WHAT IS EXPECTED: Check each line of the data, and copy those where "dimensions" appears.

DATASET EXTRACT:
According to rev-vdW-DF2, Hg1 P4 Pb3 V1 (#215) (at 8 GPa) (remark: doubtful) has a density of states within about 0.2 eV of the Fermi energy of 0.475 states/eV per atom.
At the PET-OMAD-S (machine-learned potential) level, C6 Nb3 Si2 Ti1 (#156) shows a compression modulus of 191 GPa.
According to SCAN, C3 Cr2 N3 Zr4 (#99) (↑↓↑↓ spin stacking of (100) planes) has a magnetic moment of 0.03 Bohr magnetons per atom.
According to MACE-MPA-0+D3(BJ) (machine-learned potential), Li2 Nb1 O6 Ta1 (#148) (uniaxial strain ∥ [0001]: +3%) has an atomic volume of 10.9 Å³/atom.
According to PET-OMat-S (machine-learned potential), CoAgAl2 (P4/mmm) (-2.4% biaxial strain in the (001) plane) has a minimum optical phonon frequency ω_min at the Γ point (imaginary modes negative) of 77.49 cm-1.
According to PW91, Br2 Li4 Se2 Sr1 (#123) (uniaxial strain ∥ [110]: -1.5%) has a direction-averaged hole mass m_h (harmonic mean) of 0.858 m_e.
At the PBE+U level, LaGdV2O6 (P4/mmm) (at 4 GPa) (remark: not the ground state; doubtful) shows a density of states within about 0.2 eV of the Fermi energy of 0.618 states/eV per atom and a spin polarization near the Fermi level of 51.37 %.
According to PBEsol, CuPt-type In0.5Ga0.5As has a ρ of 5.461 g/cm3, an average distance from each atom to its closest neighbor of 2.498 Å, a unit-cell parameter a of 4.153 Å, a cell parameter along the c axis of 20.42 Å and a minimum distance from Ga to any other atom of 2.446 Å.
At the EAM (force field) level, Ag1 Al2 Co2 (#166) (remark: doubtful: it relaxed to a cell whose proportions differ from the given one's by over 8%) shows a C44 of 35.28 GPa, a Hill-averaged Poisson ratio of 0.342, a polycrystalline longitudinal sound velocity of 5.148 km/s, a S-wave velocity of the polycrystalline material of 2.521 km/s and a θ_D from elastic constants of 345.7 K.
According to PBE, Cr1 Mn1 O3 (#146) has an E_f of -1.81 eV atom⁻¹.
At the PBEsol level, CeO (Fm-3m) (-1% biaxial strain in the (111) plane) shows a minimum optical phonon frequency ω_min at the Γ point (imaginary modes negative) of 381.8 cm-1.
According to r2SCAN, Ni4 Si3 Sn1 V4 (#215) (remark: doubtful) has a density of states within about 0.4 eV of the Fermi energy of 0.773 states/eV per atom, a spin polarization near the Fermi level of 88.12 % and a maximum site-projected spin moment of 1.556 μB.
According to LDA, Al10 Nb1 W1 (#149) ((0001) plane strained biaxially by +1.5%, remaining dimensions unchanged) (remark: doubtful) has a density of states within about 0.4 eV of the Fermi energy of 0.315 states/eV per atom.
At the LDA level, ordered Sc0.5In0.5N (#166) shows a m_e* of 0.70 m_e.
At the AM05 level, Cs1 I6 Pt1 Rb1 (#216) (-1.6% (111) biaxial strain) shows a m_e* of 0.36 m_e.
According to PBE, La1 Lu1 O3 (#12) (uniaxial strain ∥ [010]: -0.75%) has an atomic volume of 14.8 Å³/atom.
According to PBE, In2Al2AsSb3 (R3m) has a density of states within about 0.2 eV of the Fermi energy of 0.040 states/eV per atom.
At the revPBE+D3(BJ) level, ordered LiCl0.5Br0.5 (#156) ((0001) plane strained biaxially by +2%, remaining dimensions unchanged) shows an ε_s of 4.8.
At the r2SCAN level, tetragonal Mo5Si3 (#140) shows an atomic volume of 14.2 Å³/atom. In experiments on it, the volume is 14.17 Å³/atom (diffraction).
According to r2SCAN+D3(BJ), Mg1 O2 Sn1 (#99) (remark: doubtful: it includes the strain energy of another functional's geometry) has an E_f of -1.91 eV atom⁻¹.
At the PET-OMAD-S (machine-learned potential) level, Mg3 Sn1 (#221) shows a polycrystalline shear modulus in the Voigt-Reuss-Hill approximation of 26.15 GPa, a VRH Young's modulus of 66.99 GPa, a C11 of 75.77 GPa, a C12 of 38.52 GPa, a C44 of 32.83 GPa and a Hill-averaged Poisson ratio of 0.281.
According to PBEsol, Ag1 K5 Se3 (#189) (+0.75% (0001) biaxial strain) (remark: without LO-TO splitting) has an ω_max(Γ) of 169 cm-1.
According to LDA, Al1 As1 Bi1 Ga1 (#24) has an E_f of -0.17 eV atom⁻¹.
According to PBE, Mn3Co3Pt2 (P-4m2) (+0.5% uniaxial strain along [001]) has a density of states within about 0.2 eV of the Fermi energy of 1.470 states/eV per atom, a spin polarization near the Fermi level of -7.52 %, a maximum site-projected spin moment of 3.261 μB, an E(ε) − E(0) of 0.127 meV per atom and a uniaxial tensile stress (negative in compression) of 0.554 GPa.
According to r2SCAN, PbCdS2 (I4/mcm) (at 3 GPa) has a volumetric strain of -4.542 %.
According to r2SCAN+SOC, Ba1 Hf1 O6 Sn1 Sr1 (#47) (uniaxial strain ∥ [010]: -0.8%) (remark: doubtful) has a direction-averaged hole mass m_h (harmonic mean) of 1.201 m_e.
According to PET-MAD-S 1.6 (machine-learned potential), GeSn2N4 (P21/m) has an atomic volume of 15.3 Å³/atom.
According to PBE, ordered Cd0.2Hg0.8Te (#119) has a ρ of 6.980 g/cm3, an average distance from each atom to its closest neighbor of 2.882 Å, a unit-cell parameter a of 4.725 Å, a cell parameter along the c axis of 33.09 Å and an avg. NN distance at the Te site (4 neighbors) of 2.884 Å.
According to PBE, Re1 S4 Ti1 (#187) (keeping the TiReSe4 lattice) has a magnetic moment of 0.02 Bohr magnetons per atom.
At the PBE+D3(BJ) level, ordered Sb2S1.5Te1.5 (#12) (uniaxial strain ∥ [001]: -2.4%) shows an atomic volume of 28.0 Å³/atom.
According to PBE0, O4 Se2 Ti3 (#5) (+1.5% (001) biaxial strain) has a theoretical E_g (direct) of 3.045 eV.
At the SCAN level, Ge1 La1 O8 Si1 Ta1 (#119) shows a theoretical band gap E_g of 3.42 eV.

SOLUTION:
According to LDA, Al10 Nb1 W1 (#149) ((0001) plane strained biaxially by +1.5%, remaining dimensions unchanged) (remark: doubtful) has a density of states within about 0.4 eV of the Fermi energy of 0.315 states/eV per atom.
At the revPBE+D3(BJ) level, ordered LiCl0.5Br0.5 (#156) ((0001) plane strained biaxially by +2%, remaining dimensions unchanged) shows an ε_s of 4.8.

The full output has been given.